Mt. Lebanon Commission has identified a list of priority projects for 2021, and the selection process was far more involved than simply filling wish lists.

During the commission’s March 23 discussion session, the projects were announced as:

  • Continuing the municipal diversity, equity and inclusion initiative;
  • Developing a master plan for Mt. Lebanon parks and conducting a feasibility study for the recreation center;
  • Redesigning the municipal website;
  • Restructuring municipal advisory boards;
  • Advancing the first phase of the Vibrant Uptown improvement project in the Washington Road business district;
  • Amending the overnight parking section of the municipal code and implementing the changes.

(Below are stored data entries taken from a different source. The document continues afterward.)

DFT results

When the delta-Al₃Pd₂ (0001) surface (20.9 Å film) is calculated with DFT (r2SCAN), the electronic density of states near the Fermi level (within about 0.2 eV) is 0.214 states/eV per atom.
When the L10 PtPd (110) surface (9.7 Å film) is calculated with DFT (PBEsol), the electronic density of states near the Fermi level (within about 0.2 eV) is 1.769 states/eV per atom.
DFT results

Formula	Space group	measured	Theory	Volume per atom [Å^3/atom]
Li2VSb	I4/mmm	-	PBE	17
Sr2BiRuO6	P2_1/c	-	r2SCAN	14
IrTeI	P2_1/m	-	r²SCAN+D4	28
CsNi3Sn5	P4mm	-	r2SCAN	26
Ca2TiSiO6	I4/m	Ca2TiSiO6 (Fm-3m): volume = 10.17 Å³/atom (diffraction)	HSE06	10
LiAlO2	P6_3mc	LiAlO2 (P41212): volume = 10.52 Å³/atom (diffraction)	r2SCAN	8
BaIrP	P213	-	r2SCAN	23
Na2NiBr4	Cmmm	-	r²SCAN+rVV10	27
CsAgNd2Te4	Cmcm	-	PBE	37
Na2FePo2	Ibam	-	r²SCAN+rVV10	29
RbHfTe3	P6_3/mmc	-	r2SCAN	36
Pt2Au2S3	I4_1/amd	-	r²SCAN+rVV10	21
CsRuSe2	Fddd	-	r2SCAN	33
TiFeRh2	Fm-3m	-	PBE	14
PbMgSc2O5	Cmcm	-	PBEsol	12
LaCuZnP2	P2_1/c	-	PBE	19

DFT results

C [Fd-3m], F on C's site, charge -1, 2 unpaired electrons
functional: r2SCAN
distance from F to C (the nearest C): 1.34 Å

Consulting firm Strategic Solutions LLC, based in Mt. Lebanon, worked with municipal officials to prioritize and make choices, primarily during a six-hour workshop meeting via Zoom in February.

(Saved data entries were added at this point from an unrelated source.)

Computed values

## amorphous In-Ga-Zn oxide (In:Ga:Zn = 1:3:6), H atom (neighbours Zn at 1.58 Å (which has 3 O), Zn at 1.68 Å (4 O); nearest O at 2.51 and 2.51 Å) at an O vacancy holding two H (charge 0; as two H on metals; the missing O was bonded to 1 Ga and 3 Zn; nearest metals Ga at 1.9 Å, Zn at 2.0 Å, Zn at 2.0 Å, Zn at 2.3 Å and Ga at 3.4 Å)
r²SCAN results
remark: such values missed their lab check, which had only other elements; a learned potential made the glass
quadrupole coupling C_Q of ²H: 0.069 MHz
field-gradient asymmetry η: 0.47

## amorphous oxide with a metal composition of In:Ga:Zn = 2:2:1, H atom (neighbours In at 1.76 Å (which has 4 O), In at 2.02 Å (6 O); nearest O at 2.27 and 2.48 Å) at interstitial H (charge -1; as H on metal; nearest metals In at 1.8 Å, In at 2.0 Å, Ga at 2.8 Å, In at 3.1 Å and Zn at 3.2 Å)
r²SCAN results
remark: such values missed their lab check, which had only other elements; a learned potential made the glass; usually not the lowest form at this charge
quadrupole coupling C_Q of ²H: 0.081 MHz
field-gradient asymmetry η: 0.06

## a-InGaZnO4 (low density, 5.53 g/cc), H atom (of a hydroxyl; nearest O at 0.977 and 2.00 Å; its O has In at 2.18 Å (which has 5 O), In at 2.30 Å (5 O), In at 2.35 Å (6 O)) at interstitial H (charge +1; as a hydroxyl; nearest metals In at 2.6 Å, In at 2.6 Å, In at 2.7 Å, Ga at 2.8 Å and Ga at 2.8 Å)
HSE06 on r²SCAN geometries results
remark: such values missed their lab check, which had only other elements; a learned potential made the glass; includes a lasting rearrangement of the glass
quadrupole coupling C_Q of ²H: 0.259 MHz
field-gradient asymmetry η: 0.06

## a-InZnO (In:Zn = 1:1), H atom (neighbours Zn at 1.70 Å (which has 3 O), In at 2.15 Å (5 O), In at 2.24 Å (5 O); nearest O at 2.68 and 2.70 Å) at an O vacancy holding two H (charge +2; as one H on metal and a hydroxyl; the missing O was bonded to 3 In and 1 Zn; nearest metals Zn at 1.9 Å, In at 2.2 Å, In at 2.2 Å, In at 2.7 Å and Zn at 3.3 Å)
LAK on r²SCAN geometries results
remark: such values missed their lab check, which had only other elements; a learned potential made the glass; the structure isn't a minimum in HSE06
quadrupole coupling C_Q of ²H: 0.038 MHz
field-gradient asymmetry η: 0.54

## amorphous oxide with a metal composition of In:Ga:Zn = 1:2:1, H atom (neighbours Ga at 1.55 Å (which has 3 O); nearest O at 2.57 and 2.66 Å) at an O vacancy holding two H (charge 0; as two H on metals; the missing O was bonded to 1 In, 2 Ga and 1 Zn; nearest metals Ga at 1.8 Å, Ga at 2.1 Å, In at 2.1 Å, Zn at 2.6 Å and Zn at 3.6 Å)
r²SCAN results
remark: such values missed their lab check, which had only other elements; a learned potential made the glass
quadrupole coupling C_Q of ²H: 0.079 MHz
field-gradient asymmetry η: 0.02

## amorphous In-Ga-Zn oxide (In:Ga:Zn = 3:1:2), H atom (of a hydroxyl; nearest O at 0.977 and 2.32 Å; its O has In at 2.29 Å (which has 6 O), In at 2.32 Å (5 O), In at 2.37 Å (4 O)) at interstitial H (charge -1; as a hydroxyl; nearest metals In at 2.7 Å, In at 2.8 Å, In at 2.8 Å, Ga at 2.9 Å and Zn at 3.3 Å)
LAK on r²SCAN geometries results
remark: such values missed their lab check, which had only other elements; a learned potential made the glass; it may ionize in a larger cell; metals trap two of the electrons, and in HSE06 such forms are almost never as stable as charge +1
quadrupole coupling C_Q of ²H: 0.271 MHz
field-gradient asymmetry η: 0.01

## amorphous oxide with a metal composition of In:Ga:Zn = 1:3:2, H atom (neighbours Ga at 1.58 Å (which has 3 O); nearest O at 2.57 and 2.67 Å) at an O vacancy holding one H (charge -1; as H on metal; the missing O was bonded to 2 In and 1 Ga; nearest metals In at 1.4 Å, In at 1.8 Å, Ga at 2.3 Å, Zn at 3.4 Å and Zn at 3.4 Å)
r²SCAN results
remark: such values missed their lab check, which had only other elements; a learned potential made the glass; metals trap two of the electrons, and in HSE06 such forms are almost never as stable as charge +1
quadrupole coupling C_Q of ²H: 0.070 MHz
field-gradient asymmetry η: 0.05

## amorphous oxide with a metal composition of In:Ga:Zn = 4:1:1, H atom (neighbours Zn at 1.91 Å (which has 4 O), In at 2.10 Å (5 O), In at 2.10 Å (5 O); nearest O at 2.58 and 2.66 Å) at an O vacancy holding one H (charge +1; as H on metal; the missing O was bonded to 3 In and 1 Zn; nearest metals Zn at 1.9 Å, In at 2.1 Å, In at 2.2 Å, In at 2.4 Å and In at 3.6 Å)
r²SCAN results
remark: such values missed their lab check, which had only other elements; a learned potential made the glass
quadrupole coupling C_Q of ²H: -0.015 MHz
field-gradient asymmetry η: 0.53

## a-GaZnO (Ga:Zn = 5:1), H atom (neighbours Ga at 1.68 Å (which has 4 O), Zn at 1.79 Å (3 O); nearest O at 2.45 and 2.63 Å; H at 2.29 Å) at an O vacancy holding two H (charge 0; as two H on metals; the missing O was bonded to 2 Ga and 2 Zn; nearest metals Zn at 1.8 Å, Ga at 2.0 Å, Ga at 2.1 Å, Zn at 2.3 Å and Ga at 3.3 Å)
r²SCAN results
remark: such values missed their lab check, which had only other elements; a learned potential made the glass
quadrupole coupling C_Q of ²H: 0.072 MHz
field-gradient asymmetry η: 0.10

## amorphous oxide with a metal composition of In:Ga:Zn = 2:3:1, H atom (neighbours Ga at 1.61 Å (which has 3 O), In at 2.09 Å (5 O); nearest O at 2.68 and 2.69 Å) at an O vacancy holding one H (charge +1; as H on metal; the missing O was bonded to 1 In and 2 Ga; nearest metals Ga at 1.7 Å, In at 2.0 Å, Ga at 2.8 Å, Ga at 2.9 Å and Ga at 3.3 Å)
HSE06 on r²SCAN geometries results
remark: such values missed their lab check, which had only other elements; a learned potential made the glass
quadrupole coupling C_Q of ²H: 0.074 MHz
field-gradient asymmetry η: 0.22

## a-InGaO (In:Ga = 2:1), H atom (neighbours Ga at 1.72 Å (which has 4 O), In at 2.01 Å (4 O); nearest O at 2.48 and 2.56 Å) at an O vacancy holding one H (charge +1; as H on metal; the missing O was bonded to 1 In and 2 Ga; nearest metals Ga at 2.1 Å, Ga at 2.5 Å, In at 3.1 Å, Ga at 3.2 Å and Ga at 3.6 Å)
LAK on r²SCAN geometries results
remark: such values missed their lab check, which had only other elements; a learned potential made the glass
quadrupole coupling C_Q of ²H: 0.060 MHz
field-gradient asymmetry η: 0.17

## a-InZnO (In:Zn = 1:5), H atom (neighbours Zn at 1.69 Å (which has 3 O), Zn at 1.86 Å (4 O), Zn at 2.01 Å (2 O); nearest O at 2.72 and 2.90 Å) at an O vacancy holding one H (charge -1; as H on metal; the missing O was bonded to 4 Zn; nearest metals Zn at 1.8 Å, Zn at 1.9 Å, Zn at 2.1 Å, Zn at 2.7 Å and Zn at 3.1 Å)
HSE06 on r²SCAN geometries results
remark: such values missed their lab check, which had only other elements; a learned potential made the glass; it may ionize in a larger cell; metals trap two of the electrons, and in HSE06 such forms are almost never as stable as charge +1; the sign means little, as η is near 1
quadrupole coupling C_Q of ²H: -0.038 MHz
field-gradient asymmetry η: 0.89

## a-InZnO (In:Zn = 1:2), H atom (of a hydroxyl; nearest O at 1.004 and 1.64 Å; its O has Zn at 2.04 Å (which has 4 O), In at 2.17 Å (4 O), In at 2.35 Å (6 O)) at an O vacancy holding two H (charge +2; as one H on metal and a hydroxyl; the missing O was bonded to 2 In and 2 Zn; nearest metals Zn at 2.0 Å, In at 2.1 Å, In at 2.6 Å, Zn at 3.0 Å and Zn at 3.0 Å)
LAK on r²SCAN geometries results
remark: such values missed their lab check, which had only other elements; a learned potential made the glass
quadrupole coupling C_Q of ²H: 0.185 MHz
field-gradient asymmetry η: 0.05

## amorphous In-Ga-Zn oxide (In:Ga:Zn = 1:4:1), H atom (neighbours Ga at 1.53 Å (which has 4 O); nearest O at 2.70 and 2.73 Å; H at 2.10 Å) at an O vacancy holding two H (charge 0; as two H on metals; the missing O was bonded to 1 In and 2 Ga; nearest metals Ga at 2.1 Å, Ga at 2.4 Å, In at 2.5 Å, Ga at 2.9 Å and Ga at 3.3 Å)
HSE06 on r²SCAN geometries results
remark: such values missed their lab check, which had only other elements; a learned potential made the glass
quadrupole coupling C_Q of ²H: 0.084 MHz
field-gradient asymmetry η: 0.05

## amorphous Ga2O3, H atom (neighbours Ga at 1.63 Å (which has 4 O), Ga at 1.95 Å (4 O); nearest O at 2.38 and 2.40 Å) at an O vacancy holding two H (charge +2; as one H on metal and a hydroxyl; the missing O was bonded to 3 Ga; nearest metals Ga at 1.8 Å, Ga at 1.9 Å, Ga at 2.2 Å, Ga at 2.8 Å and Ga at 2.9 Å)
HSE06 on r²SCAN geometries results
remark: such values missed their lab check, which had only other elements; a learned potential made the glass
quadrupole coupling C_Q of ²H: 0.059 MHz
field-gradient asymmetry η: 0.55

## a-InGaO (In:Ga = 1:5), H atom (neighbours Ga at 1.53 Å (which has 4 O); nearest O at 2.53 and 2.62 Å; H at 2.09 Å) at an O vacancy holding two H (charge 0; as two H on metals; the missing O was bonded to 3 Ga; nearest metals Ga at 2.0 Å, Ga at 2.0 Å, Ga at 2.5 Å, Ga at 3.2 Å and Ga at 3.6 Å)
r²SCAN results
remark: such values missed their lab check, which had only other elements; a learned potential made the glass
quadrupole coupling C_Q of ²H: 0.088 MHz
field-gradient asymmetry η: 0.08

“The goal was to narrow down the long list of projects that were identified by department heads, as well as commissioners, to five,” said John Trant, Strategic Solutions founder and president. “We ended up with six, so we’ll call that close enough.”

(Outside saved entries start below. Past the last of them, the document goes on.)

{"compound": "GdSI", "space_group": "Pmmn", "method": "r2SCAN+rVV10", "absolute value of the nuclear quadrupole coupling constant of sulfur [MHz]": 0.607, "highest nuclear quadrupole resonance frequency of sulfur [MHz]": 0.343, "principal EFG component V_zz at the I site [×10²¹ V/m²]": -10.0, "asymmetry parameter η of the I EFG tensor": 0.22, "absolute value of the nuclear quadrupole coupling constant of iodine [MHz]": 167, "highest nuclear quadrupole resonance frequency of iodine [MHz]": 49.6}
{"compound": "SrInGa", "space_group": "Imm2", "method": "r²SCAN", "absolute value of the nuclear quadrupole coupling constant of gallium [MHz]": 5.43, "highest nuclear quadrupole resonance frequency of gallium [MHz]": 2.76}
{"compound": "Sr2Pd2Ga", "space_group": "Immm", "method": "r²SCAN", "absolute value of the nuclear quadrupole coupling constant of palladium [MHz]": 151, "highest nuclear quadrupole resonance frequency of palladium [MHz]": 41.2, "principal EFG component V_zz at the Ga site [×10²¹ V/m²]": 5.60, "asymmetry parameter η of the Ga EFG tensor": 0.50, "absolute value of the nuclear quadrupole coupling constant of gallium [MHz]": 23.1, "highest nuclear quadrupole resonance frequency of gallium [MHz]": 12.0}
{"compound": "TiNiP2", "space_group": "P4/nmm", "method": "r²SCAN", "absolute value of the nuclear quadrupole coupling constant of nickel [MHz]": 12.9, "highest nuclear quadrupole resonance frequency of nickel [MHz]": 6.45}
{"compound": "TiNiSi-type MnCoGe", "method": "r²SCAN", "absolute value of the nuclear quadrupole coupling constant of cobalt [MHz]": 29.0, "highest nuclear quadrupole resonance frequency of cobalt [MHz]": 6.20, "principal EFG component V_zz at the Ge site [×10²¹ V/m²]": 6.37, "asymmetry parameter η of the Ge EFG tensor": 0.20, "absolute value of the nuclear quadrupole coupling constant of germanium [MHz]": 30.2, "highest nuclear quadrupole resonance frequency of germanium [MHz]": 5.02}
{"compound": "SrMgAg4Al2", "space_group": "R-3m", "method": "r²SCAN", "absolute value of the nuclear quadrupole coupling constant of magnesium [MHz]": 0.358, "highest nuclear quadrupole resonance frequency of magnesium [MHz]": 0.107, "principal EFG component V_zz at the Al site [×10²¹ V/m²]": 1.30, "asymmetry parameter η of the Al EFG tensor": 0.00, "absolute value of the nuclear quadrupole coupling constant of aluminum [MHz]": 4.59, "highest nuclear quadrupole resonance frequency of aluminum [MHz]": 1.38}
{"compound": "ZnIn2Te3S", "space_group": "P1", "method": "r2SCAN+rVV10", "absolute value of the nuclear quadrupole coupling constant of sulfur [MHz]": 15.5, "highest nuclear quadrupole resonance frequency of sulfur [MHz]": 7.89}
{"compound": "KMgPuCl6", "space_group": "P-31c", "method": "r2SCAN+U", "absolute value of the nuclear quadrupole coupling constant of magnesium [MHz]": 0.308, "highest nuclear quadrupole resonance frequency of magnesium [MHz]": 0.089, "principal EFG component V_zz at the Cl site [×10²¹ V/m²]": -4.71, "asymmetry parameter η of the Cl EFG tensor": 0.32, "absolute value of the nuclear quadrupole coupling constant of chlorine [MHz]": 9.31, "highest nuclear quadrupole resonance frequency of chlorine [MHz]": 4.74}
{"compound": "MgGa2H2F6", "space_group": "P-3m1", "method": "r2SCAN+rVV10", "absolute value of the nuclear quadrupole coupling constant of gallium [MHz]": 60.7, "highest nuclear quadrupole resonance frequency of gallium [MHz]": 30.3, "principal EFG component V_zz at the H site [×10²¹ V/m²]": 1.18, "asymmetry parameter η of the H EFG tensor": 0.00, "absolute value of the nuclear quadrupole coupling constant of hydrogen [MHz]": 0.082, "highest nuclear quadrupole resonance frequency of hydrogen [MHz]": 0.061}
{"compound": "Ti3MoCo2", "space_group": "P4/mmm", "method": "r²SCAN", "absolute value of the nuclear quadrupole coupling constant of cobalt [MHz]": 27.2, "highest nuclear quadrupole resonance frequency of cobalt [MHz]": 5.83}
{"compound": "NH4VO2(SO4)·3H2O", "space_group": "P21", "method": "r2SCAN+rVV10", "absolute value of the nuclear quadrupole coupling constant of vanadium [MHz]": 9.28, "highest nuclear quadrupole resonance frequency of vanadium [MHz]": 1.83, "principal EFG component V_zz at the S site [×10²¹ V/m²]": -3.10, "asymmetry parameter η of the S EFG tensor": 0.20, "absolute value of the nuclear quadrupole coupling constant of sulfur [MHz]": 5.20, "highest nuclear quadrupole resonance frequency of sulfur [MHz]": 2.62}
{"compound": "NiPd2Te2", "space_group": "Ibam", "method": "r²SCAN", "absolute value of the nuclear quadrupole coupling constant of palladium [MHz]": 46.3, "highest nuclear quadrupole resonance frequency of palladium [MHz]": 12.3, "principal EFG component V_zz at the Te site [×10²¹ V/m²]": -4.23, "asymmetry parameter η of the Te EFG tensor": 0.53}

Simulation summary

MgO6Sn2Zn (R3, rhombohedral)
functional: LDA
volume per atom: 11 Å^3/atom

MnTe (P63/mmc), +1.5% biaxial strain in the (11-20) plane
functional: MACE-MPA-0 (machine-learned potential)
volume per atom: 24 Å^3/atom
expt.: unstrained MnTe (P63/mmc): volume = 25.20 Å³/atom (diffraction)

Al2O6SrTi (R32, rhombohedral)
functional: PBEsol
volume per atom: 10 Å^3/atom

O4SiTi (P321, trigonal)
functional: PBEsol
volume per atom: 19 Å^3/atom

O3-NaO2Sc (R-3m, rhombohedral), (0001)-plane biaxial strain: +1.5%
functional: PBEsol
volume per atom: 12 Å^3/atom
expt.: unstrained NaO2Sc (R-3m): volume = 11.77 Å³/atom (diffraction)

Al2Se2Te (R3m, rhombohedral)
functional: PBE+D3(BJ)
volume per atom: 23 Å^3/atom

B4CoFeMo4 (P4/m, tetragonal), (110)-plane biaxial strain: +1%
functional: PBE
volume per atom: 11 Å^3/atom

CrNiO4 (Cmcm, orthorhombic)
functional: LDA
volume per atom: 10 Å^3/atom
expt.: volume = 11.57 Å³/atom (diffraction)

He said the procedure entailed both scientific and subjective elements.

“We wanted to make sure we had a deliberate process for evaluating each of the projects from a purely analytical standpoint,” he said, plus taking into consideration “the capacity that Mt. Lebanon has and of the priorities of the community. So there’s an art to it, as well, in the sense of standing back and taking a look at the list. We did that at the beginning, and we did that at the end.”

The analytical component involved a weighted point system by which commissioners came up with a list of projects that ranked the highest.

“We had a further discussion on what each of those top 10 projects were and whether they were implementable this year or next year, if they had the highest community impact, if it made sense for those projects to rank in the top,” said Chelsea Puff, Strategic Solutions project manager.

The discussion resulted in some shuffling of the rankings, with some projects falling out of the six that were selected. Coming up slightly short are developing an environmental sustainability and climate action plan, completing a comprehensive streets policy, conducting an operational review of the recreation department and pursuing certification in the EcoDistricts program, a comprehensive framework to guide urban and community development.

“The goal is that those projects will be part of the list to start this process next year,” Trant said.

Considerations with regard to this year’s projects included the potential impact on municipal staff members.

“There was a very thoughtful process, particularly from the management team at Mt. Lebanon, to be deliberative about identifying what is our capacity in terms of planning for the project,” Trant said. “None of these projects is ready to just flip a switch and say go. All of them are going to require some preimplementation staffing resources.

“We also recognized that once a project is complete, most often that project isn’t static,” he continued. “There is likely going to be needing of additional capacity beyond implementation to ensure the sustainability and the viability of that project moving forward for the municipality.”